Respondents from large companies had significantly stronger confidence in both industry growth and the prospects for their organisations, compared with those from small and medium-sized enterprises (SMEs). For instance, 70% of those from large companies anticipate reaching their profit targets this year, compared to just 47% among smaller companies.
The report also found that respondents from downstream-focused organisations were more confident than those from other parts of the industry.
The oil-refining and gas-processing sector were most optimistic, with 82% confident about the industry’s growth prospects in 2018. Upstream companies were less confident about achieving profit targets for 2018 (49%) than those with operations throughout the chain (61%), or in the downstream (65%).
On a geographical basis, the industry’s growth prospects were said to be lowest in North America (57%) and Asia Pacific (57%), and highest in Latin America (77%), although confidence improved in all regions in 2017.
The survey also showed that a large proportion of the industry intends to increase investment – not only in its core business, but also in diversification opportunities, R&D and digitalisation.
Two-thirds aim to maintain or increase capex in 2018 – the first increase in three years and a considerable jump from 39% last year. Greater spending was most likely to be seen in oil refining and gas processing, with investmnent being driven by integrated companies and E&P firms. The biggest expenditure areas for R&D are anticipated to be digitalisation, cyber security and subsea.
Other trends emerging suggest the industry is coming to terms with the move to decarbonise the energy system and has embarked on a long-term energy transition, towards what the report called “a diverse mix of ever-lower carbon solutions.”
Gas is seen as critical to this transition, and the majority of respondents (86%) expected it to become an increasingly important part of the global energy mix over the next 10 years – up from 77% a year ago. The report also pointed to a growing independence for gas pricing. “More respondents than last year (55% to 45%) now expect oil and gas prices to decouple, which highlights a growing expectation of divergence in the supply and demand patterns of the two fuels,” it said.
While investment in oil and gas projects will go on attracting the most industry capital, the survey results also highlight “an ever-growing share for renewable energy sources within the portfolios of oil and gas companies.” This trend is highest in integrated and downstream companies where 65% are likely to invest in opportunities outside of fossil fuels, but still within the energy sphere.
Such opportunities include renewable energy generation, electric vehicle charging networks and biofuel synthesis.

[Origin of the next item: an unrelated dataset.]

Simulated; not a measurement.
{"formula": "K2B6H6", "space_group": "Fm-3m", "property": "lattice thermal conductivity", "of": {"temperature_K": 600}, "method": {"name": "the phonons' Boltzmann equation with three-phonon, four-phonon and isotope scattering, and wave-like tunnelling between branches, on forces from r²SCAN", "program": "The DFT code, phono3py 4.13 and FourPhonon 1.3, with our own scripts for the force constants", "known_error": "In our tests near 300 K, some in PBEsol, crystals that were too anharmonic for this method or had imaginary modes came out at 0.3 to 4 times the measured value."}, "notes": ["Wavevectors q are in the reciprocal axes of the conventional cell.", "The remaining notes are on the crystal's structure and ground state.", "The gap in r²SCAN is typically 20 to 30% too narrow, by our tests."], "caution": "Some of these results are doubtful; see the notes after them.", "structure": {"cell": {"a": 8.782}, "sites": [["K", "8c", 0.25, 0.25, 0.25], ["B", "24e", 0.1387, 0, 0], ["H", "24e", 0.2755, 0, 0]], "relaxed_in": "r²SCAN", "starting_structure": "a measured one from the Crystallography Open Database"}, "values": {"conductivity_W_per_m_K": null}, "ground_state": {"method": "r²SCAN", "program": "dft", "energy_above_hull_meV_per_atom": 33, "magnetic_order": "none"}, "notes_on_the_results": {"notes": ["The conductivity isn't settled, since the calculation gives its phonons a mean width of 36.9% of their frequencies, counting none as over 100%, which is too wide for the method, whose limit is 8%. That width may be the method's error, since the crystal has stiff bonds, with phonons up to 2579 cm⁻¹, and where such bonds swing, as in a molecular ion, this method can overstate four-phonon scattering. Without four-phonon scattering, whose calculated rates are unsure once they are so high, the mean width would be 0.9%. The fitted force constants give no imaginary phonon.", "The solution itself came to 2.22 W/(m K), as a mean over directions. That and the figures below may be far off, and count as no values. In our tests, crystals that were too anharmonic mostly came out at 0.4 to 0.9 times their measured conductivities, but CuI at 4 times. The force constants were fitted to the forces in 44 randomly displaced supercells, with Born charges found by perturbation theory with r²SCAN.", "The heat capacity is 2.45 MJ/(m³ K). In displacements as large as classical thermal motion's, the cubic forces are 25% of the harmonic ones. The strongest bonds set that figure, which says little of a loosely held atom. Over all the modes, most of which carry little heat, the phonons' widths are on average 36.9% of their frequencies, and would be 0.9% without four-phonon scattering. Four-phonon collisions make 41% of the scattering of those that carry the heat.", "Half of the heat is carried by phonons below 55 cm⁻¹, and nine tenths below 86, in a spectrum that reaches 2579 and whose widest gap runs from 1082 to 2531. Half is carried by free paths of over 6.7 nm, in modes that hold 1.0% of the heat capacity. Half is carried by phonons that are faster than 2.4 km/s, and half by those that live longer than 2.5 ps. These medians follow whichever modes still carry the heat, so more scattering can raise them.", "By frequency, in steps of 20 cm⁻¹ from zero, the shares of the heat are 8, 25, 22, 33, 7 and 3%, with 3% above 120. By branch, counted from the lowest at each wavevector, the first 6 carry 31, 30, 33, 0, 2 and 1%, and the other 36 together 3%.", "These are the 8 modes with the largest shares of the heat on this mesh of 729 wavevectors, each with its number of equivalent wavevectors, its frequency, speed and lifetime, and their joint share: branch 3 at q = (1/3, 1/9, 1/9), ×24, 61 cm⁻¹, 4.1 km/s, 2.8 ps, 6.5%; branch 3 at q = (1/9, 1/9, 1/9), ×8, 34 cm⁻¹, 4.5 km/s, 4.2 ps, 5.7%; branch 3 at q = (2/9, 0, 0), ×6, 36 cm⁻¹, 4.3 km/s, 5.9 ps, 5.0%; branch 3 at q = (2/9, 2/9, 0), ×12, 52 cm⁻¹, 4.1 km/s, 3.3 ps, 4.2%; branch 1 at q = (1/9, 1/9, 1/9), ×8, 17 cm⁻¹, 2.3 km/s, 12 ps, 4.1%; branch 2 at q = (1/9, 1/9, 1/9), ×8, 17 cm⁻¹, 2.3 km/s, 12 ps, 4.1%; branch 1 at q = (1/3, 1/9, 1/9), ×24, 35 cm⁻¹, 2.6 km/s, 3.2 ps, 3.1%; branch 1 at q = (2/9, 2/9, 0), ×12, 27 cm⁻¹, 2.2 km/s, 8.0 ps, 3.0%. The modes nearest Γ also stand for the longer waves that the mesh misses, so their shares, and those of the lowest frequencies, depend on the mesh. The four-phonon rates are sampled at random, so the lifetime and share of a mode that is scattered mostly that way can be far off.", "It would be 82% higher without four-phonon scattering, the same with one isotope of each element, and the same by relaxation times, which treat every collision as resisting the flow. The rise without four-phonon scattering is more than those collisions' share suggests, partly since it rests on modes with little other scattering, which are sampled coarsely. Tunnelling between modes gives 67% of it, or 1.5 W/(m K), which is left out of the shares of the heat above. Our own correction for the longest sound waves, which phono3py's mesh samples poorly, gives 4% of the conductivity. In grains of 100 nm, whose walls scatter every phonon, it is 2.15 W/(m K), or 97% as much. That includes 1.5 W/(m K) of tunnelling, which was calculated again with the walls' scattering added to the modes' widths. Of the heat in those grains, tunnelling aside, half is carried below 57 cm⁻¹ and nine tenths below 87, and the lowest three branches carry 93%. Tunnelling isn't calculated again for the mean values without four-phonon scattering and with one isotope of each element, but is held at 1.5 W/(m K).", "By the fitted force constants, the lowest optical mode at Γ is 95 cm⁻¹, with 73% of its kinetic energy on B and 27% on H; and the lowest mode of the waves that double the cell, at L, is 54 cm⁻¹, moving the atoms mostly across the wavevector, with 53% of its kinetic energy on K and 43% on B. A mode can be low because its atoms are heavy, so these shares needn't show which atom is held most loosely.", "At 600 K its phonons are strongly damped. Heat then also shifts their frequencies, which is left out, and can change the value by a third or more. The widths and the four-phonon share may be too high, and the conductivity too low, since the crystal has stiff bonds, with phonons up to 2579 cm⁻¹, and where such bonds swing, as in a molecular ion, this method can overstate four-phonon scattering. Hydrogen's zero-point motion is large, and its effect on the force constants is left out. In our test, r²SCAN gave LiH 1.5 times its measured conductivity, and NaH 3 times a pressed pellet's.", "A separate calculation of its harmonic spectrum, by frozen waves, found no imaginary mode at its own wavevectors."]}, "run_times": {"this_property": ["Drawing of randomly displaced supercells: 2 s on 4 vCPUs (AMD EPYC).", "r²SCAN single point, 40 runs: from 4 s (56 atoms, 9 k-points) to 19 s (70 atoms, 3×3×3 k-mesh) on 16 vCPUs (AMD EPYC), summing to 5.3 min.", "r²SCAN single point, 8 runs (42 atoms, 12 k-points): 8 to 13 s each on 4 vCPUs (AMD EPYC), summing to 83 s.", "r²SCAN DFPT permittivity and Born charges with their ground state (14 atoms, 4×4×4 k-mesh, further k-points of its own for the field's response): 12 s on 4 vCPUs (AMD EPYC).", "phono3py and FourPhonon, phonon Boltzmann transport with three-phonon scattering and randomly sampled four-phonon processes, after a fit of force constants to given forces (14 atoms, 729 three-phonon q-points): 81 s on 16 vCPUs (Intel Xeon).", "Together these used 1.9 vCPU-hours."]}}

The report cites the example of French utility Engie, which sold its upstream LNG assets to Total in November 2017, following the sale of its E&P business to Neptune Oil & Gas earlier in the year. Similarly, Denmark’s DONG Energy, made a dramatic shift out of oil and gas in 2017 to focus almost entirely on renewables.
Blurring the boundaries
Beyond renewables, the boundaries of the sector are becoming increasingly blurred, with almost 60% of respondents from both integrated and downstream organisations saying they may invest in opportunities that are totally outside of the energy industry.
“This could include anything from waste-water management to industrial biotechnology. Royal Dutch Shell, for instance, has one of the world’s biggest retail networks through its fuel stations, with more sites than either Starbucks or McDonald’s,” said the report.
Overall the report is upbeat and should be encouraging to those investing and working in the sector, as well as those that rely on competitively priced energy.